When Mortensen stops at a work site to get a drink of water, he has an uneasy, unresolved conversation with the engineer overseeing the site, then quenches his thirst by drinking water with the help of a ladle. Meanwhile, the wind blows powerfully, we hear the tent and his clothes flapping (the pinpointed sound design again), and the water spills clumsily every so often on his uniform. Even a simple act such as drinking water becomes charged with maladroitness. This feeling comes to a head in the second section of the film, when Mortensen, now without horse or rifle, has to make his way by foot across a harsh and forbidding terrain of rock. He struggles across the landscape with painful slowness, slipping frequently, his boots sliding, not taking hold on the smooth stones. At moments like these, I had a strong feeling of cinema’s ‘missing images’—of all the roughnesses smoothed out, rendered invisible, in all the classical cinema I love …
There was a terrific and unpredictable joint Q&A with Alonso and Mortensen; they clearly have a great affection for each other. Alonso gave a lovely, succinct reason for why he makes films (“in order to learn about places and about cinema”), and Mortensen praised Alonso’s modesty, the sharpness of his eye and ear, and, most interestingly, “the luck he attracts while shooting,” by which he meant Alonso’s ability to catch or nail a shot even when so much depended on elements, such as the weather, that were outside his control.
— At this time of the semester when faculty are grading furiously, here is Jon Wu’s classic McSweeney’s piece, “A Generic College Paper”. (Via Sudhir Mahadevan.)

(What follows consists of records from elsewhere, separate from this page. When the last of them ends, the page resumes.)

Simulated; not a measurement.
{"formula": "La4Bi2O9", "space_group": "P1", "property": "point defect", "of": {"defect": "O vacancy", "site": ["O", "1a", 0.1668, 0.598, 0.5796]}, "method": {"name": "HSE06 supercell at one k-point, with the atoms held where r²SCAN left them after a search in PBEsol, and corrected for its size", "program": "VASP 6.6.1, with our DFT code for the band gap and the permittivities, and pydefect 0.10.1 for the correction", "known_error": "Seven anion vacancies' levels were 0.5 eV from measured ones on average."}, "notes": ["Only the nearest neighbours are listed, so longer bonds may be left out.", "In such a compound of Bi, HSE06's gap may be too wide as well as too narrow, and the levels' depths err with it.", "The remaining notes are on the crystal's structure and ground state.", "With spin–orbit coupling a gap in r²SCAN is usually too narrow, so it needn't be nearer the real one than the gap without."], "caution": "Some of these results are doubtful; see the notes after them.", "values": {"host_band_gap_eV": 3.61, "stable_charges": null, "transition_levels": [{"charges": "+2/-2", "above_valence_band_eV": null, "below_conduction_band_eV": null}]}, "structure": {"cell": {"a": 5.815, "b": 5.842, "c": 9.325, "alpha": 108.78, "beta": 93.94, "gamma": 92.45}, "sites": [["La", "1a", 0, 0, 0], ["La", "1a", 0.0092, 0.3597, 0.723], ["La", "1a", 0.0465, 0.6783, 0.3611], ["La", "1a", 0.5638, 0.4941, 0.0176], ["Bi", "1a", 0.4609, 0.8434, 0.7441], ["Bi", "1a", 0.6219, 0.0811, 0.3179], ["O", "1a", 0.1668, 0.598, 0.5796], ["O", "1a", 0.2702, 0.1703, 0.8591], ["O", "1a", 0.2928, 0.7077, 0.9003], ["O", "1a", 0.3832, 0.7468, 0.2599], ["O", "1a", 0.7608, 0.6578, 0.844], ["O", "1a", 0.7666, 0.1747, 0.8648], ["O", "1a", 0.8241, 0.8332, 0.1748], ["O", "1a", 0.837, 0.3302, 0.2028], ["O", "1a", 0.8519, 0.0498, 0.4926]], "relaxed_in": "r²SCAN", "starting_structure": "a calculated one from the Materials Project"}, "ground_state": {"method": "r²SCAN", "program": "our DFT code", "energy_above_hull_meV_per_atom": 96, "magnetic_order": "none"}, "notes_on_the_results": {"notes": ["Charges from +2 to −4 were calculated, in a supercell of 60 atoms whose images lie 10.6 Å apart. There, at one mean-value k-point, away from Γ, VASP relaxed 19 defect structures with PBEsol, and then, with r²SCAN, the best at each charge that the defect held. A relaxation stops, often at its first step in the second functional, once it is predicted to gain under 4 meV more in the first or 8 meV in the second, and that gain is counted. One that runs out of steps may have up to 50 meV left. The size correction (after Kumagai and Oba) uses a static permittivity of 11 to 25 by axis. Of three sites it is on the one that is lowest at a charge of +2, by 0.64 and 0.93 eV in PBEsol. Its other charges were started only there, and on another site its levels may differ. Of the nine sites that O has, only three were calculated.", "VASP then ran HSE06 on seven of the defect's structures and on the perfect cell, with the atoms held. Those are the states that were stable in r²SCAN or might become so, and the hybrid hasn't tested any other charge. The valence-band top is the perfect cell's highest level, moved by r²SCAN's step from its k-point to the true top, and the gap of 3.6 eV is HSE06's by our DFT code. These values leave out spin–orbit coupling, which narrows the ground state's gap by 0.13 eV.", "The study in r²SCAN has these doubts. The closed shell at a charge of 0 came out unstable beside a stable open one, from whose structure it wasn't started. So a lower form or spin of it may have been missed, and its energy and levels aren't settled. A charge more negative than −2 would be unusual for this defect, and isn't counted. Whether a charge more negative than −2 is stable isn't known, since that turns on an energy that this method can't give. The hybrid ran only on its structures, so a level beside a charge of 0 and −3 isn't settled here either.", "As the Fermi level rises through the gap, the defect's charge seems to go from +2 to −2, then −3. (+2/−2) isn't settled, and came out 2.68 eV above the valence-band top and 0.93 eV below the conduction-band bottom. It takes more than one electron at once (negative U), and there the charge +1 lies 0.00 eV higher, 0 lies 0.18 eV higher and −1 lies 0.05 eV higher. (−2/−3) isn't settled, and came out 2.69 eV above the valence-band top and 0.91 eV below the conduction-band bottom.", "Counting from the valence-band top, the study from r²SCAN's energies, in the same gap, has (+2/+1) at 2.55 eV; (+1/−2) at 2.61 eV; (−2/−3) at 2.64 eV. Not all of that study's levels are settled.", "At a charge of +2, its 2 nearest La (at first 2.30 to 2.41 Å away) move about 0.25 Å outwards, and its nearest Bi (at first 2.31 Å away) moves about 0.2 Å outwards. At a charge of −2, one Bi atom nearby moves 1.5 Å towards the site, and then has 1 O at 2.27 Å. At a charge of −3, with one unpaired electron and 68% of the atoms' spin on one Bi, one Bi atom nearby moves 2.2 Å, and then has 1 Bi at 3.12 Å, 2 O at 3.33 to 3.56 Å and 4 La at 3.39 to 4.05 Å.", "Much of the conduction-band bottom lies on La, whose 4f levels r²SCAN misplaces, so the defect's levels are less sure than usual. At a charge of −3 the defect has more electrons than its kind usually holds. The extra electrons may be trapped on the host's atoms beside it, and no run shows whether they would be lower if trapped far away.", "The remaining notes are on the crystal's structure and ground state.", "The crystal's relaxation moved far from the starting structure.", "Without spin–orbit coupling, a wide gap in r²SCAN of an oxide of Bi is typically within about 10% of the measured edge of absorption."]}, "run_times": {"this_property": ["Our DFT code, r²SCAN single point (15 atoms, 36 k-points): 20 s on 4 vCPUs (Intel Xeon 6975P-C).", "Our DFT code, HSE06 single point with band energies (15 atoms, 36 k-points, bands at 3 k-points): 2.9 min on 16 vCPUs (AMD EPYC).", "Our DFT code, r²SCAN single point with band energies (15 atoms, 75 k-points, bands at 4 k-points): 68 s on 4 vCPUs (Intel Xeon Platinum 8124M).", "Our DFT code, r²SCAN DFPT Γ-point phonons, permittivity and Born charges with their ground state (15 atoms, 36 k-points, further k-points of its own for the field's response): 65 s on 16 vCPUs (AMD EPYC).", "pydefect, finite-size charge corrections, 28 runs: 2 to 4 s each on 4 vCPUs, summing to 81 s.", "Its runs, timed or not, include those on the perfect crystal, and the semilocal search for the defect's structures."]}}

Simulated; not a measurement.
{"formula": "Na2Ti3Cl8", "space_group": "C2/m", "property": "orbital make-up of the electronic states", "method": {"name": "r²SCAN+U (U = 1.4 eV on Ti), with Löwdin's projections of the states", "program": "our DFT code", "known_error": "In our tests on eleven compounds of Cr to Ni, VASP's U, which acts on other orbitals than our DFT code's, gave the d states 1 to 9 points more of the valence edge, in one made the lowest empty state another band's, and moved the d states' centre up by up to 0.4 eV and the anion's p down by up to 0.6 in the five where those were compared, while another choice of orbitals often changes a share by 10 to 60% of itself."}, "notes": ["Our DFT code projects the states on free atoms' orbitals, made orthogonal by Löwdin's method, and our own script averages over energy, so counts and shares are approximate.", "A shell's centre is the mean energy of the middle 80% of its filled states, over all its element's atoms, and its marks are the means around their 10% and 90% points. Its count includes its share of the bonds, so a formally empty shell has one too.", "Energies are from the valence-band top, and states are counted down to −17 eV. A shell may have gaps between its marks, so its centre is a mean and needn't be a level. Weight in a distant band can pull a mark far out, and the centre too.", "The U lowers the filled states of the shell that it acts on and raises the empty ones, so these figures depend on its size.", "The shares of the highest filled and the lowest empty state are means over any states that are degenerate with them. Those within 0.3 eV can differ, since a flatter band nearby can outweigh that state.", "The rest of the states lies in shells that aren't named, such as most elements' outer s, or in no orbital, as between the atoms. Most metals' empty p shells aren't projected on, so their neighbours' counts and shares take in part of that weight.", "The remaining notes are on the crystal's structure and ground state.", "In our tests on five chlorides and bromides, the gap in r²SCAN with a U was up to 1.5 eV too narrow.", "r²SCAN+U can choose the wrong magnetic order, or give one to a crystal that really has none.", "With a U, an order of the d orbitals can distort a crystal far more than it really does."], "caution": "The crystal's structure or ground state is in some doubt; see the notes after the results.", "structure": {"cell": {"a": 12.961, "b": 7.519, "c": 7.844, "beta": 123.49}, "sites": [["Na", "4i", 0.3412, 0, 0.5262], ["Ti", "2a", 0, 0, 0], ["Ti", "4e", 0.25, 0.25, 0], ["Cl", "4i", 0.0959, 0, 0.7859], ["Cl", "4i", 0.3994, 0, 0.2211], ["Cl", "8j", 0.1605, 0.2384, 0.2216]], "relaxed_in": "r²SCAN+U (U = 1.4 eV on Ti)", "starting_structure": "a measured one from the Crystallography Open Database"}, "values": {"filled_shells": {"Ti 3d": {"electrons_per_atom": 2.6, "centre_eV": -1.37, "lower_mark_eV": -6.0, "upper_mark_eV": -0.1}, "Cl 3p": {"electrons_per_atom": 5.6, "centre_eV": -4.43, "lower_mark_eV": -5.5, "upper_mark_eV": -3.5}}, "shares_within_0.3_eV_of_the_valence_band_top_percent": {"Ti 3d": 89, "Cl 3p": 9, "the rest": 2}, "shares_within_0.3_eV_of_the_conduction_band_bottom_percent": {"Ti 3d": 93, "Cl 3p": 4, "the rest": 3}, "shares_of_the_highest_filled_state_percent": {"Ti 3d": 93, "Cl 3p": 7, "the rest": 1}, "shares_of_the_lowest_empty_state_percent": {"Ti 3d": 92, "Cl 3p": 3, "the rest": 5}, "other_spins_edge_below_the_valence_band_top_eV": 0.1, "other_spins_edge_above_the_conduction_band_bottom_eV": 0.07, "top_and_bottom_have_opposite_spins": true}, "ground_state": {"method": "r²SCAN+U", "program": "our DFT code", "energy_above_hull_meV_per_atom": 3, "magnetic_order": "ferrimagnetic", "kind_of_order_is_decided_in_this_method": false}, "notes_on_the_results": {"notes": ["The remaining notes are on the crystal's structure and ground state.", "Its volume ends 11% larger than in the measured structure from which it began, which is beyond the usual error.", "The crystal's structure is within 0.1 Å of space group R-3m.", "The crystal's relaxation began in space group R3m with 13 atoms in the primitive cell, and didn't keep that symmetry.", "The magnetic order is undecided, since the lowest states are too close to rank with confidence.", "The electrons with a U may settle in several states, and this is the lowest that a search found in this cell."]}, "run_times": {"this_property": ["Our DFT code, r²SCAN+U single point with density of states (13 atoms, 4×4×4 k-mesh, 9×9×9 k-mesh for the density of states, spin-polarised): 65 s on 16 vCPUs (AMD EPYC)."]}}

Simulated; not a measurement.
{"formula": "AgC5O3NH4S", "space_group": "C2", "property": "orbital make-up of the electronic states", "method": {"name": "r²SCAN+rVV10, with Löwdin's projections of the states", "program": "our DFT code", "known_error": "In our tests on 61 crystals, our DFT code and VASP agreed within 0.05 eV on a centre and 1 point on a share nine times in ten, but another choice of orbitals often changes a share by 10 to 60% of itself, and typically moves a centre by 0.1 eV, or by 0.3 for an early metal's d and 0.7 for a metal's p."}, "notes": ["Our DFT code projects the states on free atoms' orbitals, made orthogonal by Löwdin's method, and our own script averages over energy, so counts and shares are approximate.", "A shell's centre is the mean energy of the middle 80% of its filled states, over all its element's atoms, and its marks are the means around their 10% and 90% points. Its count includes its share of the bonds, so a formally empty shell has one too.", "Energies are from the valence-band top, and states are counted down to −12 eV. A shell may have gaps between its marks, so its centre is a mean and needn't be a level. Weight in a distant band can pull a mark far out, and the centre too.", "The shares of the highest filled and the lowest empty state are means over any states that are degenerate with them. Those within 0.3 eV can differ, since a flatter band nearby can outweigh that state.", "The rest of the states lies in shells that aren't named, such as most elements' outer s, or in no orbital, as between the atoms. Most metals' empty p shells aren't projected on, so their neighbours' counts and shares take in part of that weight.", "The remaining notes are on the crystal's structure and ground state.", "r²SCAN+rVV10 puts Cu's and Ag's filled d levels too high, so such a compound's gap is typically 0.6 to 1.1 eV too narrow, and can close."], "caution": "Some of these results are doubtful; see the notes after them.", "values": {"filled_shells": {"Ag 4d": {"electrons_per_atom": 9.9, "centre_eV": -1.6, "lower_mark_eV": -3.2, "upper_mark_eV": -0.5}, "C 2p": {"electrons_per_atom": 2.7, "centre_eV": -5.5, "lower_mark_eV": -9.7, "upper_mark_eV": -2.0}, "O 2p": {"electrons_per_atom": 4.8, "centre_eV": -3.78, "lower_mark_eV": -7.2, "upper_mark_eV": -1.5}, "N 2p": {"electrons_per_atom": 3.6, "centre_eV": -5.35, "lower_mark_eV": -10.5, "upper_mark_eV": -1.8}, "H 1s": {"electrons_per_atom": 0.7, "centre_eV": -6.61, "lower_mark_eV": -10.6, "upper_mark_eV": -4.0}, "S 3p": {"electrons_per_atom": 1.3, "centre_eV": -6.93, "lower_mark_eV": -8.5, "upper_mark_eV": -4.7}}, "shares_within_0.3_eV_of_the_valence_band_top_percent": {"Ag 4d": 59, "O 2p": 16, "N 2p": 9, "C 2p": 3, "H 1s": 1, "the rest": 12}, "shares_within_0.3_eV_of_the_conduction_band_bottom_percent": {"C 2p": 65, "N 2p": 23, "O 2p": 4, "S 3p": 1, "Ag 4d": 1, "the rest": 6}, "shares_of_the_highest_filled_state_percent": {"Ag 4d": 56, "O 2p": 22, "N 2p": 7, "C 2p": 3, "H 1s": 1, "the rest": 10}, "shares_of_the_lowest_empty_state_percent": {"C 2p": 65, "N 2p": 24, "O 2p": 4, "S 3p": 1, "the rest": 5}}, "structure": {"cell": {"a": 14.829, "b": 5.332, "c": 7.956, "beta": 95.23}, "sites": [["Ag", "2a", 0, 0, 0], ["Ag", "2b", 0, 0.1071, 0.5], ["C", "4c", 0.1434, 0.2584, 0.2575], ["C", "4c", 0.165, 0.8707, 0.3848], ["C", "4c", 0.2174, 0.5429, 0.7646], ["C", "4c", 0.2278, 0.2491, 0.1952], ["C", "4c", 0.2498, 0.3485, 0.6707], ["O", "4c", 0.0474, 0.6415, 0.6889], ["O", "4c", 0.0889, 0.2583, 0.8448], ["O", "4c", 0.1078, 0.6678, 0.9853], ["N", "4c", 0.1132, 0.075, 0.3532], ["H", "4c", 0.0988, 0.4172, 0.2314], ["H", "4c", 0.1358, 0.7252, 0.4582], ["H", "4c", 0.2092, 0.1828, 0.6425], ["H", "4c", 0.2499, 0.9005, 0.8817], ["S", "4c", 0.105, 0.528, 0.8264]], "relaxed_in": "r²SCAN+rVV10", "starting_structure": "a measured one from the Crystallography Open Database"}, "ground_state": {"method": "r²SCAN+rVV10", "program": "our DFT code", "energy_above_hull_meV_per_atom": 286, "magnetic_order": "none"}, "notes_on_the_results": {"notes": ["What a shell has below the lowest energy that is counted, as in the 2s bands of N, O and F, is left out, so its count can be short. That limit may run through a band here, so the marks and centres of N 2p and H 1s may depend on it."]}, "run_times": {"this_property": ["Our DFT code, r²SCAN+rVV10 single point with density of states (30 atoms, 100 k-points, 847-point k-mesh for the density of states): 2.0 min on 16 vCPUs (AMD EPYC)."]}}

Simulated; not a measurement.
{"formula": "K3BAs2", "space_group": "C2/c", "property": "point defect", "of": {"defect": "As on B's site"}, "method": {"name": "r²SCAN+rVV10 supercell at one k-point, searched from several starting structures in PBEsol, corrected for its size, and set against HSE06's band edges", "program": "VASP 6.6.1, with our DFT code for the band edges and the permittivity, and pydefect 0.10.1 for the correction"}, "notes": ["Charges from +2 to −2 were calculated, in a supercell of 48 atoms whose images lie 10.5 Å apart. There, at one mean-value k-point, away from Γ, VASP relaxed 16 defect structures with PBEsol, and then, with r²SCAN+rVV10, the best at each charge that the defect held. A relaxation stops, often at its first step in the second functional, once it is predicted to gain under 4 meV more in the first or 8 meV in the second, and that gain is counted. One that runs out of steps may have up to 50 meV left. The size correction (after Kumagai and Oba) uses a static permittivity of 6.6 to 11.4 by axis.", "Only the nearest neighbours are listed, so longer bonds may be left out.", "The remaining notes are on the crystal's structure and ground state.", "The gap in r²SCAN+rVV10 is typically 20 to 30% too narrow, by our tests."], "caution": "Some of these results are doubtful; see the notes after them.", "structure": {"cell": {"a": 9.483, "b": 8.987, "c": 9.194, "beta": 111.88}, "sites": [["K", "4e", 0, 0.1475, 0.25], ["K", "8f", 0.2025, 0.4467, 0.982], ["B", "4e", 0, 0.7838, 0.25], ["As", "8f", 0.1324, 0.2214, 0.6424]], "relaxed_in": "r²SCAN+rVV10", "starting_structure": "a calculated one from the Materials Project"}, "values": {"stable_charges": null, "transition_levels": null, "formation_energy_with_fermi_level_at_valence_band_top_eV": null, "formation_energy_with_fermi_level_in_mid_gap_eV": null}, "ground_state": {"method": "r²SCAN+rVV10", "program": "our DFT code", "energy_above_hull_meV_per_atom": 0, "magnetic_order": "none"}, "notes_on_the_results": {"notes": ["The band edges are HSE06's, by our DFT code, 2.1 eV apart. Aligned by the mean electrostatic potential, HSE06's valence-band top lies 0.16 eV below r²SCAN+rVV10's, and its conduction-band bottom 0.14 eV above r²SCAN+rVV10's, whose gap is 1.81 eV with the supercell's settings. Unless it is said below, a deep level stays put while those edges move, so its depth changes by that edge's shift.", "The defect's levels aren't settled, since at a charge of +2 the whole cell rearranged. Started from the same rearrangement, the perfect supercell gains nothing that matters in PBEsol, so the rearrangement is the defect's own, and reaches too far for this cell.", "The study goes on without counting those runs of the defect, so none of the numbers below is settled. That leaves no calculated state at a charge of +2, though one there may be stable. It may lie far lower, so any formation energy below may be far too high, and any charge beyond those that were calculated is a guess. As the Fermi level rises through the gap, the defect's charge goes from 0 to −1. (0/−1) lies 1.22 eV above the valence-band top and 0.88 eV below the conduction-band bottom.", "At a charge of 0, it has 2 As at 2.31 Å, where B had 2 As at 1.87 Å, and lies 0.8 Å off the site, and one K atom has moved 0.7 Å away from the defect's site. At a charge of −1, with one unpaired electron and 53% of the atoms' spin on two As, it has 2 As at 2.37 Å, where B had 2 As at 1.87 Å, and lies 0.8 Å off the site, and one K atom has moved 0.7 Å away from the defect's site.", "Formation energy, not settled: 0.97 eV with the Fermi level in mid-gap (0.97 eV at the valence-band top and 0.08 eV at the conduction-band bottom), under the conditions of growth that favour the defect most, with chemical potentials, counted from the elements at 0 K, of −0.76 eV for As and −0.12 eV for B, in equilibrium with solid B₆As from the Materials Project and solid K₅As₄ from the Materials Project. Under the conditions that favour it least, it costs 0.31 eV more.", "At a charge of −1 the defect can capture a hole from the valence-band top, which frees 1.22 eV. Its luminescence isn't settled, since its levels aren't, so these numbers are only for information. The atoms then move, by 1.9 amu^½ Å in mass-weighted distance, and give 0.39 eV to phonons, so the emission peaks at 0.83 eV. Of that relaxation, 0.21 eV is the correction for the cell's size, mostly for the ions' polarisation beyond it. The motion and its forces are only those within the cell. By the forces that set off that motion, the phonons' mean energy is 26 meV, and so the Huang–Rhys factor is 15. That makes the band 0.24 eV wide at half its height in the cold, and 0.35 eV at 300 K. The two states' parabolas cross 0.44 eV up, which is the classical barrier to capture without light. Any error in HSE06's gap passes into these energies.", "At a charge of +2 at least one starting structure didn't settle, or rearranged the whole cell, and is left out.", "These further numbers aren't settled. A state at a charge of +2 isn't counted, since the whole cell rearranged. If it is counted, then by r²SCAN+rVV10's own states, at +2, +1, 0, −1 and −2, the uncounted state at a charge of +2 misses being stable by 0.18 eV."], "on_the_method": {"known_error": "This sort of defect wasn't checked systematically, but donors' levels deeper than 0.1 eV were 0.4 eV from measured ones on average, and anion vacancies' 0.6 eV; formation energies were 0.5 eV off for Schottky and Frenkel pairs, nearly all in halides, and a like calculation of neutral oxygen vacancies was 0.8 eV off."}}, "run_times": {"this_property": ["Our DFT code, r²SCAN single point, 2 runs (12 atoms): 8 s (32 k-points) and 21 s (128 k-points) on 4 vCPUs (AMD EPYC).", "Our DFT code, r²SCAN single point with band energies (12 atoms, 32 k-points, bands at 72 k-points): 10 s on 16 vCPUs (AMD EPYC).", "Our DFT code, r²SCAN single point with band energies, 2 runs (12 atoms, 32 k-points): 11 s (bands at 15 k-points) and 15 s (bands at 21 k-points) on 4 vCPUs (AMD EPYC).", "Our DFT code, HSE06 single point with band energies (12 atoms, 45 k-points, bands at 4 k-points): 2.8 min on 16 vCPUs (AMD EPYC).", "Our DFT code, r²SCAN single point with band energies (12 atoms, 75 k-points, bands at 4 k-points): 11 s on 4 vCPUs (AMD EPYC).", "Our DFT code, r²SCAN DFPT Γ-point phonons, permittivity and Born charges with their ground state (12 atoms, 45 k-points, further k-points of its own for the field's response): 36 s on 16 vCPUs (AMD EPYC).", "pydefect, finite-size charge corrections, 17 runs: 2 to 3 s each on 4 vCPUs (AMD EPYC), summing to 37 s.", "Its runs, timed or not, include those on the perfect crystal, and any on an element, but not those behind its hull of competing phases."]}}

— Great news: A critic I admire, Christoph Huber, has started a film blog. (Via David Hudson.)
— A 2010 conversation between Chris Fujiwara and Pedro Costa. (Via Abhirup Maitra.)
— A 2009 essay by Jonathan Rosenbaum, “Sexism in the French New Wave”.
— James Quandt’s essay on Godard, part of the programme notes for the massive TIFF retrospective, “Godard Forever: Part Two”. (Click on the link labelled “Programmer’s Essay”.)
— Brad Stevens on novelisations of films.
— Matt Zoller Seitz remembers the recently deceased L.M. “Kit” Carson.
— Michael Sicinski on Peter Watkins’ 14-hour-plus documentary The Journey (1987).
— Boris Nelepo’s piece on Alain Resnais’ Life of Riley, from a few months ago, now that the film has arrived on these shores.
— At The Guardian: “Transrealism: the first major literary movement of the 21st century?” (Via Scott Balcerzak.)
— Roy Andersson’s commercials, on YouTube. (Via Richard Porton.)
— Dave Kehr has co-curated MoMA’s latest festival of film preservation, which features a number of rare and interesting items.
— A recent discovery: The Third Rail Quarterly.
— In the Washington Post: “If you’re lucky enough to earn a living from your art, you’re probably white”. (Via Jonathan Thomas.)
— In the New York Times: “The Disheartening GamerGate Campaign”.
— At Jacobin magazine: “In Mexico and elsewhere, neoliberalism isn’t a retreat of the state. It’s using the state to enrich the wealthy.” Also at Jacobin, two critiques of the new “sharing economy”: “Sharing and Caring”; and “Against Sharing”.
— On a personal note, I am looking forward to this concert by “experimental hip-hop” artists DJ Shadow and Cut Chemist in tribute to Afrika Bambaataa; I’ve long admired their work. From DJ Shadow’s website: “Using only vinyl pulled from Bambaataa’s historic collection – over 40,000 strong and permanently archived at Cornell University – DJ Shadow and Cut Chemist aim to present Bambaataa’s legacy in all its genre-busting and socially-minded complexity.”